Source: DiMeo Schneider & Associates / Morningstar
Given the magnitude of the performance gap, association investment committees and boards understandably may ask themselves a simple question about foreign stocks: Why bother? But there are three reasons why you may want to increase your foreign stock allocations.
Foreign stocks could outperform U.S. stocks over the next decade. The outperformance of U.S. stocks over the past 10 years can help feed another common behavioral bias, recency bias, whereby we tend to place a disproportionate emphasis on what has happened in the recent past when making future decisions. This phenomenon makes it easy to forget that the relationship between U.S. stocks and foreign stocks has tended to be cyclical and that there have been periods when foreign stocks outperformed U.S. stocks.

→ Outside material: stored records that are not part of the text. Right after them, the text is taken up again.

Crystal record: Cs2CdGeO4 (I-4)

This crystal was derived from K2CdGeO4 (I-4) by replacing K by Cs.

Method
The geometry is from PBEsol (VASP, 520 eV cutoff) under symmetry constraints. Values from the hybrid HSE06 (VASP) and the machine-learned potential MACE-MPA-0 follow a separate relaxation.

Computing times, on virtual CPUs of a shared AMD EPYC server
Method | k-points | One run
PBEsol (VASP) | 6×6×6 | 2.7 min on 1 CPU
r2SCAN (VASP) | 6×6×6 | 3.6 min on 2 CPUs
rMGGAC (VASP) | 6×6×6 | 7.6 min on 2 CPUs
DD-RSH-CAM (VASP) | 3×3×3 | 3.2 min on 8 CPUs
HSE06 (VASP) | 3×3×3 | 2.5 min on 16 CPUs
MACE-MPA-0 | n/a | under 1 s on 1 CPU
One run is the wall time to compute the 8-atom cell from scratch, at fixed geometry with those k-points, plus any analysis of its bands, orbitals and charges, which differs between methods. One run of DD-RSH-CAM (VASP) leaves out the run for its permittivity. Semilocal runs correct the energies, forces and stresses of HSE06 (VASP) for a coarse k-mesh, and a single run's time leaves them out.

The HSE06 k-mesh is coarse, which can put its gap about 0.05 eV off.

Properties
Band gap (eV): PBEsol gives 2.50, HSE06 gives 4.14
Formation energy (eV/atom): PBEsol gives −1.628, HSE06 gives −1.609, MACE-MPA-0 gives −1.676
Volume per atom (Å³): PBEsol gives 19.20, HSE06 gives 19.82, MACE-MPA-0 gives 20.58
Mean static permittivity: PBEsol gives 15.3
Bulk modulus (GPa): PBEsol gives 54, MACE-MPA-0 gives 44
Harmonic-mean electron mass (m_e): PBEsol gives 0.360

In PBEsol the gap is indirect; the valence edge is mainly O p; the conduction edge is mainly Cd s, O p and O s. The hybrid DD-RSH-CAM in the program VASP disagrees on the band gap, giving 5.78 eV.

Stability
At 0 K, PBEsol finds no imaginary vibration at the zone centre, though MACE-MPA-0 finds it unstable, with imaginary vibration in a supercell of 64 atoms (down to 39i cm⁻¹).

Structure
data_Cs2CdGeO4
_symmetry_space_group_name_H-M 'I-4'
_symmetry_Int_Tables_number 82
_cell_length_a 6.184
_cell_length_b 6.184
_cell_length_c 8.034
_cell_angle_alpha 90
_cell_angle_beta 90
_cell_angle_gamma 90
loop_
_atom_site_label
_atom_site_fract_x
_atom_site_fract_y
_atom_site_fract_z
O1 0.2129 0.3856 0.1304
Cs1 0 0 0
Cs2 0.5 0 0.25
Ge1 0 0.5 0.25
Cd1 0 0 0.5

Ge has 4 O at 1.78 Å.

In fact, over the past 20 years, the U.S. markets have underperformed the foreign markets over rolling five- and 10-year periods half the time or more.

Source: Morningstar returns and Bloomberg dollar data as of September 30, 2018
Could the tide be ready to turn back in favor of foreign stocks? No one knows for certain, but as measured by current price-to-earnings ratios, foreign stocks certainly appear cheaper than some U.S. stocks at this point in the market’s cycle.

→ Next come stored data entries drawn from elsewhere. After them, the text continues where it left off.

TaV3S8 (P-3m1)

TaV3S8 was modelled from TaS2 (P-3m1) by replacing 75% of the Ta by V in an ordered pattern.

How was it computed?
Structure relaxed by r2SCAN+D3(BJ) in a DFT program. Relaxed separately: the hybrid HSE06+D3(BJ).

Computing times, on virtual CPUs of a shared AMD EPYC server
Method | k-points | One run
r2SCAN+D3(BJ) | 6×6×6 | 1.9 min on 1 CPU
r2SCAN+D3(BJ)-ATM | 6×6×6 | 1.8 min on 2 CPUs
HSE06+D3(BJ) | 6×6×6 | 90 s on 12 CPUs
PBEsol+DMFT (w2dynamics) | 6×6×6 | not given
One run is the wall time to compute the 12-atom cell from scratch, at fixed geometry with those k-points, plus any analysis of its bands, orbitals and charges, which differs between methods. DMFT's k-points and times are for primitive cells, which can have fewer atoms, and one run covers its bands and all the iterations of its loop.

r2SCAN+D3(BJ) tends to overstate a metal's moments. The formation energy's elemental references include the S8 molecule. HSE06+D3(BJ): In tests on layered crystals, this functional made a layer's own lattice about 1% too small, and put the layers about 3% too close. HSE06+D3(BJ) tends to make a metal's bands too wide and its moments too large, so a GGA is often nearer to measurement. Bulk TaV3S8 was computed with parallel spins. At its relaxed geometry under rVV10, the lower of two antiparallel starts ends within 15 meV per magnetic atom, so the true order is left open. That test may not hold for r2SCAN+D3(BJ), which finds much larger moments.

Where are the atoms?
{"space_group": "P-3m1 (No. 164)", "abc_angstrom": [6.625, 6.625, 5.725], "angles": [90, 90, 120], "sites": [["S", "2d", 0.3333, 0.6667, 0.2431], ["S", "6i", 0.3394, 0.1697, 0.253], ["V", "3e", 0, 0.5, 0], ["Ta", "1a", 0, 0, 0]]}

What is known of its stability?
At 0 K, r2SCAN+D3(BJ) finds it unstable, with imaginary vibration at the zone centre (down to 136i cm⁻¹), though rVV10 in a DFT program finds no imaginary vibration at the zone centre. Its r2SCAN+D3(BJ) energy of mixing from TaS2 and VS2 in the P-3m1 structure is −20 meV/atom.

What does the calculation predict?
Formation energy (eV/atom): r2SCAN+D3(BJ) gives −1.161, HSE06+D3(BJ) gives −1.178
Spin moment per atom (μB): r2SCAN+D3(BJ) gives 0.33, HSE06+D3(BJ) gives 0.33
Volume per atom (Å³): r2SCAN+D3(BJ) gives 18.13, HSE06+D3(BJ) gives 17.19

It has no band gap in r2SCAN+D3(BJ), and the states at the Fermi level are mainly V d. It has none in HSE06+D3(BJ) either. Dynamical mean-field theory (PBEsol+DMFT in w2dynamics; U = 4.9 eV and J = 0.64 eV on V d; a static U of 3 eV on S p) describes the paramagnet at 600 K. Such results depend on U and J, and some true Mott insulators stay metals. The paramagnet is a metal whose quasiparticles are damped, so its mass enhancement is rough. It has a mass enhancement of 1.7 and unscreened d moments of up to 0.7 μB.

Source: MSC,I Inc., and S&P Dow Jones
In an increasingly global economy, an investor’s goal should be to identify the best investment opportunities irrespective of borders.
As a result, some firms are projecting meaningfully higher returns over the next 10 years for foreign stocks, especially those in emerging markets, such as Latin America and Southeast Asia.

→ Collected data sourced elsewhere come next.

Orthorhombic Si2CSn from first principles

Si2CSn was built from Si2CGe (Pmn21; itself made from Si by substitution) by replacing Ge by Sn.

Method
The geometry is from PBE (our DFT code, 420 eV cutoff) under symmetry constraints. Single-point runs followed with the hybrid HSE06 (VASP). Values from the machine-learned potential MACE-MPA-0 and r2SCAN (our DFT code) follow a separate relaxation.

Computing times, on virtual CPUs of a shared Intel Xeon (Granite Rapids) server
Method | k-points | One run
PBE (our DFT code) | 10×5×7 | 2.6 min on 1 CPU
r2SCAN (our DFT code) | 10×5×7 | 46 s on 1 CPU
HSE06 (VASP) | 6×3×4 | not given
MACE-MPA-0 | n/a | under 1 s on 1 CPU
One run is the wall time to compute the 8-atom cell from scratch, at fixed geometry with those k-points, plus any analysis of its bands, orbitals and charges, which differs between methods.

The formation energy's elemental references include diamond-cubic C.

Structure
The crystal is orthorhombic (Pmn21). Its primitive cell in POSCAR format:
Si2CSn
1.0
3.7225 0 0
0 7.4078 0
0 0 5.2751
C Si Sn
2 4 2
Direct
0 0.8778 0.7187
0.5 0.1222 0.2187
0.5 0.6145 0.2798
0 0.656 0.541
0 0.3855 0.7798
0.5 0.344 0.041
0.5 0.8849 0.9604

Source: DiMeo Schneider & Associates, LLC, 10-Year Capital Market Forecasts (2019-2028).
Foreign stocks expand your investment opportunity set. In 2018, the five best-selling cars in the U.S. were foreign made. Seven of the eight largest manufacturers of televisions worldwide, by 2018 market share, were foreign. Even Ben & Jerry’s, an iconic American brand, has been owned by the British-Dutch conglomerate Unilever for almost two decades.
In an increasingly global economy, an investor’s goal should be to identify the best investment opportunities irrespective of borders.
Foreign stocks increase portfolio diversification. Foreign-stock skeptics often argue that large U.S. multinationals that have significant revenues derived from overseas (Coca-Cola is a classic example) provide diversification benefits of foreign investing without the headaches of political risk and currency fluctuation associated with foreign investing. This rationale is potentially flawed for two reasons. First, U.S. multinationals track, as measured by correlation, far more closely their home market than they do foreign markets. Therefore, if foreign stocks outperform U.S. stocks, a portfolio of U.S. multinationals will not fully participate in that growth. Second, sector distribution is not uniform across countries. In the U.S., the information technology and healthcare sectors are dominant, while outside the country, financials and industrials are the largest sectors [PDF].
As with any asset class, associations should carefully examine their allocations to foreign stocks in the context of their time horizon and their ability to tolerate investment risk. Doing so should provide for a thoughtfully constructed investment strategy designed to meet long-range investment objectives.
The content of this article has been obtained from a variety of sources that are believed, though not guaranteed, to be accurate. Opinions expressed do not necessarily represent the views of DiMeo Schneider & Associates, LLC. The content does not represent a specific investment recommendation. Please consult with your advisor, attorney, and accountant, as appropriate, regarding specific advice. Past performance does not indicate future performance.